Looking for an answer

Hello everyone!
It’s good to see you, again. I have a question regarding a sentence that I might use. Simply is it grammatically correct?
" I did not win first place, but at least I had been nominated- /to"
" I did not win first place, but at least I was nominated-/to"

In my opinion, the 1st ex is correct because I am talking about a 2nd earlier time. However, what do you think about my statement?
Secondly is the usage of “to” proper at the end of the sentence?

Hi Predator,

You don’t need ‘to’ at the end.

Both sentences are grammatically correct but you don’t need ‘had been’ here (except possibly in unusual circumstances), so the second example is more prevalent than the first in current usage.

I think the second sentence is correct because he talks about event happened

So can you tell me when I do need to put “to” at the end of a sentence?

When you are adding another phrase:

I was nominated to win.
I was nominated.

I was nominated for an award.
I was nominated.

That’s nice. Thank you ! Take care.

Both are correct…though slightly vary in meaning.

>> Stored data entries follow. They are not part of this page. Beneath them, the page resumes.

Within ML-HSE06, Te on O's site in SrAu2O4 in I41/a (remark: further charges may be stable) is found to have a transition level above valence band (+1/0) of 0.98 eV.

Task: estimate the ML model of a learned potential result for a-Si-Al-O (cation ratio Si:Al = 84:16).
Answer: density 2.24 g/cm³

Task: estimate the ML-r2SCAN+rVV10 result for a-Sn-In-W-O (cation ratio Sn:In:W = 41:32:27) (remark: a learned potential made the glass).
Answer: density 6.70 g/cm³

Q: What does ML-r2SCAN+U give for a pair of Mg_Sn and Sn_Mg antisite defects in LaMgCrSnO6 [Pc] (charge: 0)?
A: The energy to exchange two nearby atoms is 0.76 eV.

Q: What does ML-r2SCAN give for the (151) surface of CoAlB [Amm2]?
A: The work function is 4.62 eV.

Q: What does ML-r2SCAN+rVV10 give for NaAsS [Pc]?
A: The bulk modulus is 24.5 GPa.

Q: What does ML-r2SCAN give for DyMnAl [P-6]?
A: The phonon-limited resistivity at 300 K is 113 μΩ cm.

Task: estimate the ML-r2SCAN+U result for CsZnCoF6 [Imma].
Answer: electron effective mass 13.6 electron masses

Task: estimate the ML-r2SCAN result for Na3Bi2V3O12 [C2/c] (temperature: 300).
Answer: mean lattice thermal conductivity with one isotope of each element at 300 K by the Boltzmann equation in r2SCAN 0.97 W/(m K)

Q: What does ML-r2SCAN give for a neutral nickel vacancy in MgNiS2 [P4/nmm] (Ni-rich conditions)?
A: The formation energy is 1.44 eV.

Task: estimate the ML-r2SCAN+rVV10 result for the (001) CaCu2Si2 surface [I4/mmm].
Answer: work function 2.84 eV

Task: estimate the ML-RPBE result for the (0001) surface of Ca4Y13Ag8Ir6 [R-3m].
Answer: adsorption energy of H by RPBE -0.52 eV

Q: What does ML-r2SCAN give for Mo-W amorphous alloy (23 at.% W, balance Mo) (remark: a learned potential made the glass)?
A: The density is 12.01 g/cm³.

Q: What does ML-r2SCAN give for the (213) Hf6Si2NiIrRu surface [I4mm]?
A: The surface energy is 1.99 J/m².

Task: estimate the ML-r2SCAN result for ordered K1.5Na1.5AsO4 [P-1].
Answer: predicted band gap 4.22 eV

Q: What does ML-r2SCAN+rVV10 give for bilayer PbBi2Te2S2 (remark: this method failed a lab check)?
A: The work of separation is 0.291 J/m².

Q: What does ML-r2SCAN with HSE06 band edges give for a nitrogen vacancy in C24H31BN9Tl [R3m] (remark: further charges may be stable)?
A: The transition level above valence band (+1/0) is 1.38 eV.

Task: estimate the ML-DD-r2SCANH with spin-orbit coupling result for Ba8Re2NiSn8O22 [Pbcm].
Answer: predicted band gap 1.77 eV

Q: What does ML-r2SCAN give for Y5Zr4Sc5O2 [R3m]?
A: The formation energy is -0.73 eV per atom.

Task: estimate the ML-HSE06 with spin–orbit coupling result for the SiGe (81.25% Ge)–SiGe (40.625% Ge) heterointerface, pseudomorphic on GaAs(001) (remark: this method failed a lab check).
Answer: hole barrier from the first layer into the second 0.24 eV

Q: What does ML-r2SCAN give for the (100) Co2NiC surface [Pnma]?
A: The work function is 4.69 eV.

Task: estimate the ML-r2SCAN with hybrid band edges result for the a-Al0.8Ba0.2O1.4/GaN interface (remark: a learned potential made the glass; this method failed a lab check).
Answer: electron barrier 2.39 eV

Task: estimate the ML-r2SCAN result for W3Pt3SiP2 [P-62m].
Answer: bulk modulus 261 GPa

Q: What does ML-r2SCAN+rVV10 give for a-Te-Sb-Ge-P (20 at.% Sb, 10 at.% Ge and 7 at.% P, balance Te) (remark: a learned potential made the glass)?
A: The density is 5.58 g/cm³.

Q: What does ML-r2SCAN+U give for BiFe(GaO3)2 [R-3]?
A: The bulk modulus is 167 GPa.

Q: What does ML-r2SCAN+rVV10 give for CrMgO2(OH)2 [Pm]?
A: The predicted band gap is 1.75 eV.

Task: estimate the ML-HSE06 with spin–orbit coupling result for Si0.875Ge0.125/ZnS0.25Se0.75 on GaAs(001) (remark: this method failed a lab check).
Answer: hole barrier from the first layer into the second 0.94 eV

Q: What does ML-r2SCAN with HSE06 band edges give for NbRh3 on Si(001), with segregated Se (remark: this method failed a lab check)?
A: The electron barrier is 0.50 eV.

Task: estimate the ML-r2SCAN result for Ba4Zn4Ir19 [I-42m].
Answer: bulk modulus 171 GPa

Q: What does ML-r2SCAN+rVV10 give for a-In-Si-Ge-O (cation ratio In:Si:Ge = 48:43:9) (remark: a learned potential made the glass)?
A: The density is 4.63 g/cm³.

Task: estimate the ML-r2SCAN+rVV10 with HSE06 band edges result for the PbF2(110) (Fm-3m)/C(111) (Fd-3m) interface, coincidence cell 2.
Answer: valence offset (film less substrate) -0.62 eV

Task: estimate the ML model of a dielectric-dependent hybrid with spin–orbit coupling result for SrSn0.5Ti0.5O3/BaZr0.5Ti0.5O3 on KTaO3(001) (remark: this method failed a lab check).
Answer: hole barrier from the first layer into the second -0.23 eV

Task: estimate the ML-r2SCAN result for FePtZn [Imma].
Answer: shear modulus 65 GPa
Formula  Symmetry  Theory  Result
rhombohedral SnPb3F8  R-3m, No. 166  ML-r²SCAN+rVV10  energy offset of the second conduction band from the first 0.62 eV
monoclinic RhPtNiCuZn10  C2/m, No. 12  ML-DFT (r2SCAN)  average interband contribution to Im(ε) in the 800–2500 nm range 39.3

Neural-network predictions for real and hypothetical materials (not first-principles results):

Hf$_{4}$TiSnO$_{12}$ (001) surface (P2$_{1}$) / ML-r2SCAN meta-GGA / surface formation energy 1.41 J m⁻²
CsH$_{4}$F$_{5}$ (100) surface (I4$_{1}$/a), from the bulk band edges / ML-HSE06 hybrid DFT / IP 10.24 eV
V$_{6}$AuSn (010) surface (Amm2) / ML-r2SCAN meta-GGA / work function Φ 4.46 eV
La$_{4}$SiAs$_{2}$Se (P2/m), (As_Si + Si_As) defect complex, charge: 0 / ML-r2SCAN+rVV10 / energy required to interchange two atoms on nearby lattice sites -0.09 eV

The first one indicates that “I” was nominated before the announcement of “not win first place” takes place, whereas in the second one the nomination could take place both before or after the announcement.

In my opinion, the first one more clearly states the time frame, though the second one is more commonly used nowadays.

Hello, W,

Please can you confirm which sentences you are talking about? I presume you have gone back to message #1. Is that right?

Oops, sorry about the confusion. I was referring to message # 1.